*Work instructions*
Looking at the listing below, retype exactly the lines starting at the one containing "According to SevenNet-0+D3(BJ)" and ending at the one containing "At the PBE+D3(BJ) level, ZnSeO4", both included, and nothing else.
** Opening Record excerpts block **
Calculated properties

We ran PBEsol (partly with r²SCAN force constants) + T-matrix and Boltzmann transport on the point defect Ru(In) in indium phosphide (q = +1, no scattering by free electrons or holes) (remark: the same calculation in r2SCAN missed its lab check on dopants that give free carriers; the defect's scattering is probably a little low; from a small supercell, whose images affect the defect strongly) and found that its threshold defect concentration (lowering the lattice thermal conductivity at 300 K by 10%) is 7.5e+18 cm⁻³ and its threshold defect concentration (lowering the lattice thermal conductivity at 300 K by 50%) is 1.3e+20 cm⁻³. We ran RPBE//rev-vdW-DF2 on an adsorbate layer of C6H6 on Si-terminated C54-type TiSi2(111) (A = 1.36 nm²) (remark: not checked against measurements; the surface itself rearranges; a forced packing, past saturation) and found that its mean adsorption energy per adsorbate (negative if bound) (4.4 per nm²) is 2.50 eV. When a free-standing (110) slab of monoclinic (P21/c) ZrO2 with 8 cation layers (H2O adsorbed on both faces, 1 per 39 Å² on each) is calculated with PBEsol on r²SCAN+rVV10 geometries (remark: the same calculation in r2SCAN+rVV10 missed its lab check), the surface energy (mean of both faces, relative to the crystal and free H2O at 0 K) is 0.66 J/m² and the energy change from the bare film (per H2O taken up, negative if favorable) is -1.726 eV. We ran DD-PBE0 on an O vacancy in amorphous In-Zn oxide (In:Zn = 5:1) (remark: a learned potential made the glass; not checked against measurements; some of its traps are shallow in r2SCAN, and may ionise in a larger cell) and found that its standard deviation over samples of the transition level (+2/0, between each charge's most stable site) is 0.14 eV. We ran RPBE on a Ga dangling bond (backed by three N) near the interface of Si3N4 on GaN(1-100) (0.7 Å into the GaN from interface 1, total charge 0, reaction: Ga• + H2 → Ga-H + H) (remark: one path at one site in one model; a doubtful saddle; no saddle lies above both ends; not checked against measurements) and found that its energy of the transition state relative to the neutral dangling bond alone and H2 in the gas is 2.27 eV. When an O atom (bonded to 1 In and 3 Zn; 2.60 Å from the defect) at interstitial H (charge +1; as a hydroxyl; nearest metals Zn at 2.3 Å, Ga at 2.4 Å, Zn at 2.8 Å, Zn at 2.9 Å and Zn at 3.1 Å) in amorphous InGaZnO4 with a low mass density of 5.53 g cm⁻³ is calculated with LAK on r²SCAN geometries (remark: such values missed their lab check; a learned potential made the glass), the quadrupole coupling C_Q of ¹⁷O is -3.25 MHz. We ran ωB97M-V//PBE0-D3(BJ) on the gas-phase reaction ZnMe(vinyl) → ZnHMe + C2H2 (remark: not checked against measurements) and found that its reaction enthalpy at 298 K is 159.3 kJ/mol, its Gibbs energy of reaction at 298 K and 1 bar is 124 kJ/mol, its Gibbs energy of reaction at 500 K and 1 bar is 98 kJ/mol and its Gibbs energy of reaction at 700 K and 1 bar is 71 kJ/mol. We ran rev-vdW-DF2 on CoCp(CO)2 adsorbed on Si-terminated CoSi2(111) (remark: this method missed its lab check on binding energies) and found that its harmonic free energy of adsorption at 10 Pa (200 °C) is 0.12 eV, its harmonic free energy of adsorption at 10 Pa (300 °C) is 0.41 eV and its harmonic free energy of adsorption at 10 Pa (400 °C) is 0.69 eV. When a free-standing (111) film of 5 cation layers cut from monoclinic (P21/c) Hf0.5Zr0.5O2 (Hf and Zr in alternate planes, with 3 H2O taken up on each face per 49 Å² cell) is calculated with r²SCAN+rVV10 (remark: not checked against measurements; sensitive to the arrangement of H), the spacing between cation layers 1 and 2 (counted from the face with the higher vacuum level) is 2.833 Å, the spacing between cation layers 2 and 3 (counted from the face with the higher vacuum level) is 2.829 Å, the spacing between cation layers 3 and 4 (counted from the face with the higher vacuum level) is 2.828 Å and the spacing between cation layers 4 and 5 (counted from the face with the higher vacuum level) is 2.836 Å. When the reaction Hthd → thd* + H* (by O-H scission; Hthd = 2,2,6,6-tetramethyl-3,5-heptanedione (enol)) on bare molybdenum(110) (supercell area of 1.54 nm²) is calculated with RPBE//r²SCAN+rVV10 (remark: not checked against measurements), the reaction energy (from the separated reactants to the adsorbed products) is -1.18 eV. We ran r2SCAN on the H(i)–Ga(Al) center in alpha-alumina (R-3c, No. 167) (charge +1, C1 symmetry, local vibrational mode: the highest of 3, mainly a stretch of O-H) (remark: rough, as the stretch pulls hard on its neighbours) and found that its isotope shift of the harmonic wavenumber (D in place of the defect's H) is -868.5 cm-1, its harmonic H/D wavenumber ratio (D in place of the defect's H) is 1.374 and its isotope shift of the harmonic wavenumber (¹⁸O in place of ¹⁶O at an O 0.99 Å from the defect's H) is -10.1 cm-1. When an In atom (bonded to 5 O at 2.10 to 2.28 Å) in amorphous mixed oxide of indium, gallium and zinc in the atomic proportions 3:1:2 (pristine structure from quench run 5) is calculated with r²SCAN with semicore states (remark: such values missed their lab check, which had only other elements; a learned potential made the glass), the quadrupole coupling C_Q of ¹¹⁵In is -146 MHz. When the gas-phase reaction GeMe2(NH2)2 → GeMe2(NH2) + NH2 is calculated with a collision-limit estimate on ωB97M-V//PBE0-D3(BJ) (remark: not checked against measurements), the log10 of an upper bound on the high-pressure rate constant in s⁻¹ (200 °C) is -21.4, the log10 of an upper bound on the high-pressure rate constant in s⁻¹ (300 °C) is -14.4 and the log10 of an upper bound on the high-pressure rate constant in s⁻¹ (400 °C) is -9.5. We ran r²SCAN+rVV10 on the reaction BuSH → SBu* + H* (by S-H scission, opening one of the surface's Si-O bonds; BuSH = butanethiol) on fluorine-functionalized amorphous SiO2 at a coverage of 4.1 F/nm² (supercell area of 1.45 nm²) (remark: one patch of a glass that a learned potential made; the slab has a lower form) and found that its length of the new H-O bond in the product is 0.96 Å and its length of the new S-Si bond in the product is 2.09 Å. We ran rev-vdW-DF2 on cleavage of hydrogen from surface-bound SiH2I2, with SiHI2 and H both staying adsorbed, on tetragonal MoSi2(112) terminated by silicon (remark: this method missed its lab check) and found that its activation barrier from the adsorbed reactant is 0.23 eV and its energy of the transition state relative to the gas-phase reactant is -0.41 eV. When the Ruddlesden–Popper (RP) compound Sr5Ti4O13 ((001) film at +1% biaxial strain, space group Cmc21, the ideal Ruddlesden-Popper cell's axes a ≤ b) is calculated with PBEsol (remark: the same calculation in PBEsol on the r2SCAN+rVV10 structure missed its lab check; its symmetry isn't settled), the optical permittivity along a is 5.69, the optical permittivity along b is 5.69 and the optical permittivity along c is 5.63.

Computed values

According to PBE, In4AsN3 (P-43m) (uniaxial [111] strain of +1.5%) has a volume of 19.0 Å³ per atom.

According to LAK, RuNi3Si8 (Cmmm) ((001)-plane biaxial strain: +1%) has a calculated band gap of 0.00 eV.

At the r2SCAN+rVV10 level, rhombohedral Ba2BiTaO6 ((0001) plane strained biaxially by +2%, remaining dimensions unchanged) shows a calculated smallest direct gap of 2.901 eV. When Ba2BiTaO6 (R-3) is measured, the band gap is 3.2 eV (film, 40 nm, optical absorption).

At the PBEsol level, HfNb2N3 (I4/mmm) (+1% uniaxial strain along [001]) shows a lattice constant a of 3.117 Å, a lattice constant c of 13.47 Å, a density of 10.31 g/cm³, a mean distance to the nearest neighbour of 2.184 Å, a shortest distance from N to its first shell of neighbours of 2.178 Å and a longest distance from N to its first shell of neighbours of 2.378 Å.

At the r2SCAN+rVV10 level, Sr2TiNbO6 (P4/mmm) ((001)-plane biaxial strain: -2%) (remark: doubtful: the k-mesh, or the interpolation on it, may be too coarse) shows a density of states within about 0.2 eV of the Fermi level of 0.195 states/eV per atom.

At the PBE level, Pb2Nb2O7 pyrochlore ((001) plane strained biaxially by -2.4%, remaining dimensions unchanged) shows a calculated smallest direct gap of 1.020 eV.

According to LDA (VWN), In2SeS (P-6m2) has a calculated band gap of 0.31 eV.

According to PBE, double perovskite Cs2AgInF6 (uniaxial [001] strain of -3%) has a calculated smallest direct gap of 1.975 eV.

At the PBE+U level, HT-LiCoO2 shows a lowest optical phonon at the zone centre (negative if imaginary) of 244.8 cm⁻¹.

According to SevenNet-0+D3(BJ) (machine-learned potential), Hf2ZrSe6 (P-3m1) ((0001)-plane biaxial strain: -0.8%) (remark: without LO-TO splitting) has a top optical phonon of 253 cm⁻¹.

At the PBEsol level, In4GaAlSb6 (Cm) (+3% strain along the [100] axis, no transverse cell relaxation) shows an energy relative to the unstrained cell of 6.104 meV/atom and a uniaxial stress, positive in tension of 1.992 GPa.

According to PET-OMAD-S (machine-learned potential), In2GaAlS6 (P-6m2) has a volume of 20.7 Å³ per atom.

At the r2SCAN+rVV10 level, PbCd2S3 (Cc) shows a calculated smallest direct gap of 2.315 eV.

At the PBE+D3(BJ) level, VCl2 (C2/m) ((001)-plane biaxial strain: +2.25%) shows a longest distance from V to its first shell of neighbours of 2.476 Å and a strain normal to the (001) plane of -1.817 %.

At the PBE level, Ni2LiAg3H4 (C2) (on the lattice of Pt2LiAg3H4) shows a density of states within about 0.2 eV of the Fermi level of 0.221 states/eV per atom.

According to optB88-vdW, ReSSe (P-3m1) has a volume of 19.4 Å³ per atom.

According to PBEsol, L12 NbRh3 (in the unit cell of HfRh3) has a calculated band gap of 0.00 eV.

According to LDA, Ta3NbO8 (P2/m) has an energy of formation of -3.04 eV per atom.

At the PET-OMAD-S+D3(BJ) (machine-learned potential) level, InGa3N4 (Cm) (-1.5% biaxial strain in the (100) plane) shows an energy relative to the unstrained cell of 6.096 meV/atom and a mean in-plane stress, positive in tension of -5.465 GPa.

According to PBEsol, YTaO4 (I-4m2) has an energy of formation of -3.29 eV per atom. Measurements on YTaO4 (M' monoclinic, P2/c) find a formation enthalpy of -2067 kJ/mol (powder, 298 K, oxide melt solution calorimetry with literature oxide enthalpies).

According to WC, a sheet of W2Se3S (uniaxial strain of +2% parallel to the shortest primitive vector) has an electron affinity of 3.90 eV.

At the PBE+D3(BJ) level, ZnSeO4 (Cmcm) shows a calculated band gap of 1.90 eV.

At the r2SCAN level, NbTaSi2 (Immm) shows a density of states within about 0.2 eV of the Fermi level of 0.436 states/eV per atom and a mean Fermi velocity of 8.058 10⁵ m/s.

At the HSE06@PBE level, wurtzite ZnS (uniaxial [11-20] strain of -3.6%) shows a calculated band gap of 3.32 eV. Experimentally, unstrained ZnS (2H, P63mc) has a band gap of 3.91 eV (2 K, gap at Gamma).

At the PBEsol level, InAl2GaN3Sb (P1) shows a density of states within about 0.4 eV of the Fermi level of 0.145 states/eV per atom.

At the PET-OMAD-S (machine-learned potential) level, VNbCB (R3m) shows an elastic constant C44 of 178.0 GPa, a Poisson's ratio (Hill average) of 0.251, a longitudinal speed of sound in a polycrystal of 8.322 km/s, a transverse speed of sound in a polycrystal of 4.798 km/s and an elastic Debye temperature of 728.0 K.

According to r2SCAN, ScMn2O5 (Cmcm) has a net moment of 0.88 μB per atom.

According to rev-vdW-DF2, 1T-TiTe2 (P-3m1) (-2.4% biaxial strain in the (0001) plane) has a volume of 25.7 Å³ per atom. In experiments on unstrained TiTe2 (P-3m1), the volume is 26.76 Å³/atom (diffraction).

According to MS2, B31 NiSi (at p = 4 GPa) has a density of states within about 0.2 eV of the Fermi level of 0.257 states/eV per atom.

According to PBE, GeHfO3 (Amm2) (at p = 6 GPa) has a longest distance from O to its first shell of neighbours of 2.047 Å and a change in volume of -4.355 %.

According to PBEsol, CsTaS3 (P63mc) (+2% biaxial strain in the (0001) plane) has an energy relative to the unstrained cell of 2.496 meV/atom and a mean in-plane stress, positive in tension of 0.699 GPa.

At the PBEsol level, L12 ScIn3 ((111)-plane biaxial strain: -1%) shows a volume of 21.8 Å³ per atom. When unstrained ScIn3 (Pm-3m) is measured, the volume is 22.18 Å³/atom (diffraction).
** Closing Record excerpts block **
*Answer to the problem*
According to SevenNet-0+D3(BJ) (machine-learned potential), Hf2ZrSe6 (P-3m1) ((0001)-plane biaxial strain: -0.8%) (remark: without LO-TO splitting) has a top optical phonon of 253 cm⁻¹.

At the PBEsol level, In4GaAlSb6 (Cm) (+3% strain along the [100] axis, no transverse cell relaxation) shows an energy relative to the unstrained cell of 6.104 meV/atom and a uniaxial stress, positive in tension of 1.992 GPa.

According to PET-OMAD-S (machine-learned potential), In2GaAlS6 (P-6m2) has a volume of 20.7 Å³ per atom.

At the r2SCAN+rVV10 level, PbCd2S3 (Cc) shows a calculated smallest direct gap of 2.315 eV.

At the PBE+D3(BJ) level, VCl2 (C2/m) ((001)-plane biaxial strain: +2.25%) shows a longest distance from V to its first shell of neighbours of 2.476 Å and a strain normal to the (001) plane of -1.817 %.

At the PBE level, Ni2LiAg3H4 (C2) (on the lattice of Pt2LiAg3H4) shows a density of states within about 0.2 eV of the Fermi level of 0.221 states/eV per atom.

According to optB88-vdW, ReSSe (P-3m1) has a volume of 19.4 Å³ per atom.

According to PBEsol, L12 NbRh3 (in the unit cell of HfRh3) has a calculated band gap of 0.00 eV.

According to LDA, Ta3NbO8 (P2/m) has an energy of formation of -3.04 eV per atom.

At the PET-OMAD-S+D3(BJ) (machine-learned potential) level, InGa3N4 (Cm) (-1.5% biaxial strain in the (100) plane) shows an energy relative to the unstrained cell of 6.096 meV/atom and a mean in-plane stress, positive in tension of -5.465 GPa.

According to PBEsol, YTaO4 (I-4m2) has an energy of formation of -3.29 eV per atom. Measurements on YTaO4 (M' monoclinic, P2/c) find a formation enthalpy of -2067 kJ/mol (powder, 298 K, oxide melt solution calorimetry with literature oxide enthalpies).

According to WC, a sheet of W2Se3S (uniaxial strain of +2% parallel to the shortest primitive vector) has an electron affinity of 3.90 eV.

At the PBE+D3(BJ) level, ZnSeO4 (Cmcm) shows a calculated band gap of 1.90 eV.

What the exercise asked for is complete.